Last winter, I walked from my job back to my old rental bedsit downtown and I collapsed in Slottsparken and sat in a slump in the mud for 20 minutes. Sad, because I used to be very sportive and used to do a quarter marathon occasionally on Sunday mornings, do 3 km power-swims in the Gulf of Aquaba, lift weights, be a divemaster etc. I am a total wreck now. The nearest shop is 2.5 km. I try to get as much excercise as I can muster though. I had to sell my bicycles (I have done several trips of a few thousand clicks, every day 120 - 140 km, on hybrid bikes with luggage. One of the coolest ones was Czechia - Egypt - Sweden, which took several months). I have written an unpublished book about my travels. The manuscript is lost.

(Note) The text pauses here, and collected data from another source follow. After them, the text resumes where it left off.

-16.85], [6.276, 6.429, -16.863], [2.083, 0.071, -15.327], [2.083, 4.094, -14.835], [6.241, 4.12, -15.335], [4.164, 2.09, -15.035], [6.244, 0.086, -14.852], [8.315, 2.091, -15.084], [8.316, 6.25, -14.771], [4.164, 6.247, -14.781], [0.131, 0.176, -13.501], [4.043, 0.155, -13.488], [4.291, 4.025, -13.488], [-0.124, 4.01, -13.504], [6.239, 6.133, -13.513], [2.087, 6.365, -13.519], [6.238, 0.066, -11.971], [6.245, 4.136, -11.815], [2.084, 4.105, -11.978], [2.079, 0.04, -11.819], [6.241, 6.292, -10.221], [2.08, 6.194, -10.226], [6.235, 2.036, -10.179], [2.084, 2.143, -10.183], [4.16, 6.241, -8.636], [8.318, 6.242, -8.631], [4.159, 2.084, -8.604], [8.317, 2.084, -8.608], [0.011, -0.004, -7.247], [-0.002, 4.174, -7.25], [4.152, 8.305, -7.248], [4.165, 4.176, -7.25], [6.237, -0.002, -5.921], [6.237, 4.158, -5.912], [2.082, -0.001, -5.91], [2.081, 4.159, -5.919], [6.233, 6.233, -4.298], [6.233, 2.078, -4.298], [2.078, 6.233, -4.298], [2.078, 2.078, -4.298], [0.0, 6.233, -2.695], [0.0, 2.078, -2.695], [4.156, 6.233, -2.695], [4.156, 2.078, -2.695], [0.0, 0.0, -1.348], [0.0, 4.156, -1.348], [4.156, 8.311, -1.348], [4.156, 4.156, -1.348], [6.233, 0.0, 0.0], [6.233, 4.156, 0.0], [2.078, 0.0, 0.0], [2.078, 4.156, 0.0], [6.233, 6.233, 1.603], [6.233, 2.078, 1.603], [2.078, 6.233, 1.603], [2.078, 2.078, 1.603], [0.0, 6.233, 3.206], [0.0, 2.078, 3.206], [4.156, 6.233, 3.206], [4.156, 2.078, 3.206], [0.0, 0.0, 4.554], [0.0, 4.156, 4.554], [4.156, 8.311, 4.554], [4.156, 4.156, 4.554], [6.236, -0.05, 5.91], [6.235, 4.194, 5.915], [2.075, -0.046, 5.922], [2.075, 4.192, 5.918], [6.168, 2.068, 7.416], [2.101, 2.075, 7.437], [6.245, 6.231, 7.577], [2.026, 6.224, 7.594], [8.278, 2.066, 9.046], [4.179, 2.064, 9.209], [4.149, 6.219, 9.105], [8.271, 6.217, 9.261], [8.195, 8.392, 10.689], [4.144, 8.136, 10.694], [8.158, 4.053, 10.702], [4.198, 4.321, 10.708], [1.932, 2.072, 10.742], [2.042, 4.129, 12.058], [2.035, 0.031, 12.105], [6.184, 8.309, 12.192], [6.191, 4.145, 12.267], [4.208, 2.078, 11.982], [-0.016, 6.228, 12.021], [8.187, 2.075, 12.487], [4.109, 6.234, 12.451], [2.2, 2.146, 13.956], [6.387, 6.29, 13.957], [1.862, 6.172, 14.022], [5.966, 1.994, 14.029], [0.044, 4.315, 14.072], [4.02, 4.019, 14.062], [4.099, 8.457, 14.054], [-0.05, 8.135, 14.063], [4.093, 2.076, 16.001], [4.11, 6.236, 15.777], [-0.053, 2.071, 15.75], [-0.067, 6.229, 16.032], [2.033, 4.155, 16.019], [2.026, 8.311, 15.825], [6.186, 4.158, 15.784], [6.18, 8.306, 15.974], [1.89, 1.911, 17.74], [2.141, 6.422, 17.715], [6.283, 2.235, 17.716], [6.058, 6.042, 17.724], [4.223, 4.188, 17.735], [4.004, 8.264, 17.736], [8.148, 4.06, 17.734], [8.349, 8.391, 17.737], [4.101, 2.072, 19.562], [4.099, 6.226, 19.587], [-0.057, 2.073, 19.672], [-0.053, 6.226, 19.471], [2.028, 4.146, 19.416], [2.026, 8.316, 19.739], [6.18, 4.136, 19.747], [6.179, 8.313, 19.428]]}, "structure_relaxed_in_r2scan": {"lattice_angstrom": [[8.311, 0.0, 0.0], [0.0, 8.311, 0.0], [0.007, -0.005, 38.358]], "species": ["Pt", "Pt", "Pt", "Pt", "Ti", "Ti", "Ti", "Ti", "Pt", "Pt", "Pt", "Pt", "Pt", "Pt", "Pt", "Pt", "Al", "Al", "Al", "Al", "Al", "Al", "As", "As", "As", "As", "In", "In", "In", "In", "As", "As", "As", "As", "Al", "Al", "Al", "Al", "As", "As", "As", "As", "In", "In", "In", "In", "As", "As", "As", "As", "Al", "Al", "Al", "Al", "As", "As", "As", "As", "In", "In", "In", "In", "As", "As", "As", "As", "Al", "Al", "Al", "Al", "As", "As", "As", "As", "In", "In", "In", "In", "As", "As", "As", "As", "Al", "Al", "Al", "Al", "Al", "Pt", "Pt", "Pt", "Pt", "Pt", "Pt", "Pt", "Pt", "Ti", "Ti", "Ti", "Ti", "Pt", "Pt", "Pt", "Pt", "Pt", "Pt", "Pt", "Pt", "Pt", "Pt", "Pt", "Pt", "Ti", "Ti", "Ti", "Ti", "Pt", "Pt", "Pt", "Pt", "Pt", "Pt", "Pt", "Pt", "Pt", "Pt", "Pt", "Pt"], "cartesian_positions_angstrom": [[8.373, 8.263, -17.026], [4.218, 4.23, -17.029], [8.25, 4.207, -17.027], [4.093, 8.241, -17.028], [2.061, 1.964, -16.941], [2.088, 6.328, -16.982], [6.25, 2.198, -16.937], [6.223, 6.144, -16.986], [2.078, 0.031, -15.183], [2.079, 4.157, -15.332], [6.233, 4.13, -15.182], [4.155, 2.08, -15.146], [6.232, 0.002, -15.331], [8.312, 2.08, -15.131], [8.312, 6.235, -14.933], [4.155, 6.235, -14.93], [-0.029, 0.145, -13.569], [4.184, 0.151, -13.574], [4.127, 4.009, -13.573], [0.028, 4.015, -13.568], [6.234, 6.295, -13.61], [2.077, 6.179, -13.608], [6.232, -0.027, -11.894], [6.232, 4.198, -11.92], [2.079, 4.184, -11.894], [2.079, -0.041, -11.919], [6.232, 6.226, -10.175], [2.078, 6.242, -10.176], [6.234, 2.104, -10.272], [2.078, 2.054, -10.272], [4.155, 6.234, -8.58], [8.311, 6.234, -8.581], [4.156, 2.078, -8.653], [8.311, 2.078, -8.653], [-0.002, 0.007, -7.262], [0.002, 4.149, -7.262], [4.158, 8.319, -7.261], [4.153, 4.149, -7.261], [6.233, 0.007, -5.904], [6.233, 4.147, -5.906], [2.078, 0.008, -5.906], [2.078, 4.148, -5.904], [6.233, 6.233, -4.298], [6.233, 2.078, -4.298], [2.078, 6.233, -4.298], [2.078, 2.078, -4.298], [0.0, 6.233, -2.695], [0.0, 2.078, -2.695], 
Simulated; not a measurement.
{"formula": "Hf3Se4", "space_group": "P6_3/m", "property": "plasma frequency and Fermi velocity", "method": {"name": "r²SCAN", "program": "The DFT code and BoltzTraP2 26.3.1", "known_error": "In our tests on 28 metals, its plasma frequencies missed the measured ones by 13% in the median and were mostly too high, most of all in the magnets Fe and FeSn, at 1.7 and 2.6 times the measured."}, "notes": ["BoltzTraP2 interpolated the bands from 522 irreducible k-points. The sums over the Fermi surface are at 300 K, without spin–orbit coupling. The plasma frequency is Drude's, unscreened. All electrons are taken to have one mean free path λ, which isn't calculated. Correlations that make electrons heavier are left out."], "caution": "The crystal's structure or ground state is in some doubt; see the notes after the results.", "values": {"plasma_frequency_eV": 2.0, "rms_fermi_velocity_1e5_m_per_s": 4.37, "resistivity_times_mean_free_path_1e-16_ohm_m2": 55.7, "lowest_plasma_frequency_eV": 1.65, "highest_plasma_frequency_eV": 2.15, "resistivity_times_mean_free_path_along_best_axis_1e-16_ohm_m2": 48.3, "resistivity_times_mean_free_path_along_worst_axis_1e-16_ohm_m2": 80.2}, "structure": {"cell": {"a": 10.305, "c": 3.704}, "sites": [["Hf", "6h", 0.4882, 0.1289, 0.25], ["Se", "2c", "1/3", "2/3", 0.25], ["Se", "6h", 0.3494, 0.2978, 0.25]], "relaxed_in": "r²SCAN", "starting_structure": "a guess, made by putting other elements into another crystal's structure, and relaxing or resizing it with learned potentials"}, "ground_state": {"method": "r²SCAN", "program": "dft", "energy_above_hull_meV_per_atom": 43, "magnetic_order": "none"}, "notes_on_the_results": {"notes": ["The plasma frequency is 2.15 eV in the ab plane and 1.65 along c, with a root mean square of 2.00. On their own k-mesh, these sums have 0.19 states per eV and atom at the Fermi level.", "The resistivity times λ is 48.3 × 10⁻¹⁶ Ω m² in the ab plane and 80.2 along c, with a harmonic mean of 55.7.", "The remaining notes are on the crystal's structure and ground state.", "Learned potentials relaxed some other structures of this formula and put them higher, and DFT didn't calculate them, so one may still be lower."]}, "run_times": {"this_property": ["r²SCAN single point with band energies, 7 runs (14 atoms, 176 k-points): from 11 s (bands at 35 k-points) to 68 s (bands at 522 k-points) on 16 vCPUs (AMD EPYC), summing to 4.5 min.", "BoltzTraP2, band interpolation and Boltzmann transport, 4 runs (14 atoms): from 3 s (7 bands, 35 irreducible k-points) to 6 s (7 bands, 195 irreducible k-points) on 4 vCPUs (Intel Xeon), summing to 17 s.", "Together these used 72 vCPU-minutes."]}}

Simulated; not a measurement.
{"title": "Diffusion of Sn through Ti₅Si₃, as an interstitial", "series": ["Guests in Ti₅Si₃, between the sites", "Sn in silicides, between the sites"], "method": "Plane-wave PAW DFT in our DFT code, in a neutral periodic cell of the ideal crystal, of fixed size, at 0 K, with no zero-point energy or spin–orbit coupling. The learned potential PET-OMat-S 1.0 proposed starting structures, and gives none of the values. r²SCAN relaxed them with quicker settings: a 2×2×2 k-mesh, a smearing of 0.2 eV, coarser grids, larger cores for a host's late metals, and plane waves that fade out around 390 eV. r²SCAN's energies are single points at those structures, on a 5×5×5 mesh (interpolated from a coarser one) with that cutoff at 390 eV and a search for lower electronic and magnetic states, and are extrapolated from a smearing of 0.1 eV to none. PBEsol, RPBE and optB86b-vdW gave single points on the coarse mesh, with spin only where r²SCAN has moments and with those structures stretched to each one's own lattice, and take r²SCAN's correction for the mesh.", "search": "The potential found 20 forms and tried 65 paths between them. r²SCAN then made 22 relaxations, screened the saddles that could matter by single points, and made 8 climbing-image elastic bands, from bent starts. No saddle's vibrations were calculated. The search lets the guest push out a host atom that stays near, but adds no other defect to the ideal crystal. This is diffusion through the perfect lattice, while in a real film grain boundaries are often much faster.", "definitions": "The migration barrier is the highest saddle of the lowest path found on which the guest can travel without end, over the defect's lowest form. The highest saddle over the guest's own element is the solution energy plus the barrier. The guest comes from white (β) Sn. A relaxation volume is by how much the defect would swell a free crystal, and directions are on the conventional cell's three axes.", "known_errors": "Interstitials' barriers in compounds haven't been checked against measurements. In tests, a final mesh 1.6 times as dense moved 9 barriers by 0.01 eV on average (0.4% of their size, and 0.03 eV at most), and 21 vacancies' formation energies by 0.03 eV on average (1.4% of their size, and 0.13 eV at most). Cells of twice the size moved 14 barriers by 0.09 eV on average (3.0% of their size, and 0.39 eV at most), and 12 vacancies' formation energies by 0.07 eV on average (2.3% of their size, and 0.29 eV at most). VASP in our DFT code's place moved 7 barriers by 0.01 eV on average (0.3% of their size, and 0.02 eV at most), and 4 vacancies' formation energies by 0.01 eV on average (0.3% of their size, and 0.02 eV at most). The search can miss a lower path or form. Of 53 routes that a test searched again, twice as hard and with other potentials, 4 ended with a saddle or a resting form over 0.1 eV lower, and 2 with one that much higher, by up to 23% of the barrier.", "doubts": ["Some of these results are doubtful; see the notes after them."], "host": {"name": "Ti₅Si₃", "structure": "Mn₅Si₃ type", "space_group": "P6_3/mcm (193)", "r²SCAN lattice constants, Å": [7.444, 7.444, 5.113], "r²SCAN bulk modulus, GPa": 148, "supercell": "144 sites, at least 12.89 Å from their images", "formation energy, eV per atom": {"r²SCAN": -0.81, "PBEsol": -0.84, "RPBE": -0.75, "optB86b-vdW": -0.78}, "r²SCAN chemical potentials, in eV from the pure elements'": {"Ti-rich": {"Ti": 0.0, "Si": -2.17}, "Si-rich": {"Ti": -1.3, "Si": 0.0}}}, "values": {"migration barrier, eV": {"r²SCAN": 2.94, "PBEsol": 2.87, "RPBE": 2.84, "optB86b-vdW": 2.83}, "solution energy, eV": {"r²SCAN": 1.03, "PBEsol": 0.85, "RPBE": 1.06, "optB86b-vdW": 0.87}, "highest saddle over the guest's own element, eV": {"r²SCAN": 3.97, "PBEsol": 3.72, "RPBE": 3.9, "optB86b-vdW": 3.7}, "directions": "That barrier is for travel along [0 0 1] or any equivalent.", "migration barrier in all three dimensions (an upper bound), eV": {"r²SCAN": 5.72, "PBEsol": 5.67, "RPBE": 5.42, "optB86b-vdW": 5.57}, "with the guest never resting on a host atom's site": {"lowest such form over the lowest of all, eV": {"r²SCAN": 1.25, "PBEsol": 1.18, "RPBE": 1.17, "optB86b-vdW": 1.16}, "migration barrier from that form, eV": {"r²SCAN": 1.69, "PBEsol": 1.69, "RPBE": 1.66, "optB86b-vdW": 1.66}}, "agreement": "r²SCAN, PBEsol, RPBE and optB86b-vdW put the migration barrier from 2.83 to 2.94 eV, a spread of 4% of r²SCAN's value."}, "rates": {"about": "Each is log₁₀ of a rate in s⁻¹, as ν exp(−E/kT) with that functional's energy. ν is 3.2 THz, the frequency in a sine-shaped well of the limiting hop's r²SCAN height, length and mass. That leaves out the entropy and the number of equivalent hops, which can add two or more decades, and an error of 0.1 eV is 0.75 decades at 400 °C.", "one interstitial's passages over the highest saddle": {"100 °C": {"r²SCAN": -27.2, "PBEsol": -26.3, "RPBE": -25.8, "optB86b-vdW": -25.7}, "400 °C": {"r²SCAN": -9.5, "PBEsol": -9.0, "RPBE": -8.7, "optB86b-vdW": -8.7}, "800 °C": {"r²SCAN": -1.3, "PBEsol": -1.0, "RPBE": -0.8, "optB86b-vdW": -0.8}}}, "the lowest form, in r²SCAN": {"form": "The guest is on a site of Si, 0.01 Å from its centre. An atom of Si (3.1 Å from the guest) lies off the sites, 2.42 Å from an atom of Ti.", "guest's nearest atoms' distances, Å": {"Ti": [2.69, 2.69, 2.72, 2.72, 2.72, 2.72, 2.79, 2.89, 2.92], "Si": [3.02, 3.02, 3.15]}, "guest's moment, μB": 0.0, "relaxation volume, Å³": 22.2, "atoms around the guest (x y z from it, Å)": "Ti -0.55 -2.63 -0.12; Ti 2.56 -0.84 -0.12; Ti 1.52 1.84 1.30; Ti -2.36 -0.39 1.30; Ti -2.35 -0.40 -1.32; Ti 1.52 1.84 -1.32; Ti -1.40 2.42 -0.02; Ti 0.54 -0.94 -2.68; Ti 0.49 -0.84 2.76; Si -0.82 1.42 2.53; Si -0.80 1.39 -2.55; Si 1.44 -2.50 1.26"}, "the highest saddle, in r²SCAN": {"on a hop in which": "the guest moves 2.56 Å", "guest's nearest atoms' distances, Å": {"Ti": [2.43, 2.43, 2.43, 3.14, 3.14, 3.14, 3.14, 3.14, 3.14], "Si": [2.94, 2.94, 2.95]}, "guest's moment, μB": 0.0, "relaxation volume, Å³": 26.7, "atoms around the guest (x y z from it, Å)": "Ti 1.21 -2.11 0.00; Ti -2.43 0.01 0.00; Ti 1.21 2.11 0.00; Si -1.47 -2.54 0.00; Si 2.94 0.00 0.00; Si -1.48 2.56 0.00; Ti -0.94 -1.62 2.52; Ti -0.94 -1.62 -2.52; Ti 1.87 0.00 -2.52; Ti 1.87 0.00 2.52; Ti -0.94 1.63 2.52; Ti -0.94 1.63 -2.52"}, "path": {"about": "Energies here are r²SCAN's with the quicker settings, over form A, which is the lowest with the final ones. These hops can be repeated without end, and each round advances the guest by 2.56 Å along [0 0 1] on average.", "forms": {"A": {"energy, eV": 0.0, "form": "The guest is on a site of Si, 0.01 Å from its centre. An atom of Si (3.1 Å from the guest) lies off the sites, 2.42 Å from an atom of Ti."}, "B": {"energy, eV": 1.26, "form": "The guest lies off the sites, 2.26 Å from the nearest."}}, "hops": [{"from": "B", "to": "B", "in which": "the guest moves 2.56 Å", "top, eV": 2.87}]}, "notes_on_the_results": {"doubts": ["The final run for another saddle fell 0.16 eV into another electronic or magnetic state, and the atoms weren't relaxed again."]}, "run_times": ["r²SCAN relaxation of the perfect supercell, in our DFT code (144 atoms): 132 s on 16 vCPUs (AMD EPYC).", "r²SCAN single points at the full cutoff, on the fine mesh with a search for lower electronic states, and on the coarse mesh, in our DFT code, 7 runs (144 to 145 atoms): 1,167 to 6,706 s each on 32 vCPUs (AMD EPYC, AMD EPYC 9755, Intel Xeon).", "single points in PBEsol, RPBE, optB86b-vdW, in our DFT code, 2 runs (144 to 145 atoms): 230 to 9,075 s each on 8 vCPUs (AMD EPYC, Intel Xeon).", "relaxations of a reference crystal or molecule in each functional, in our DFT code, 8 runs (2 to 16 atoms): 5 to 49 s each on 8 vCPUs (AMD EPYC).", "a search for forms and paths with the learned potential PET-OMat-S 1.0, which only proposes structures, 2 runs (145 atoms): 1,461 to 1,916 s each on 8 vCPUs (AMD EPYC).", "a stretch of the search for the lowest path, which is many r²SCAN relaxations and elastic bands, in our DFT code, 6 runs (145 atoms): 99 to 6,170 s each on 16 vCPUs (Intel Xeon)."]}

Turns out I did not have to worry about dinner - I sold 9 copies so far. This November is poised to be just as good as it was last year! My Czech girlfriend Martina will finally permanently join me next week and she has no job yet so some extra income is welcome.

I am always so short on cash that I pay my rent much earlier than I should because I am always worried I won't have the money to pay it when it's due. Go programming certainly isn't a way to get rich (except perhaps when you licence a strong engine to Japan, something I hope to do, one day. I have unconventional ideas on how to use automatic learning to get a very strong positional evaluator.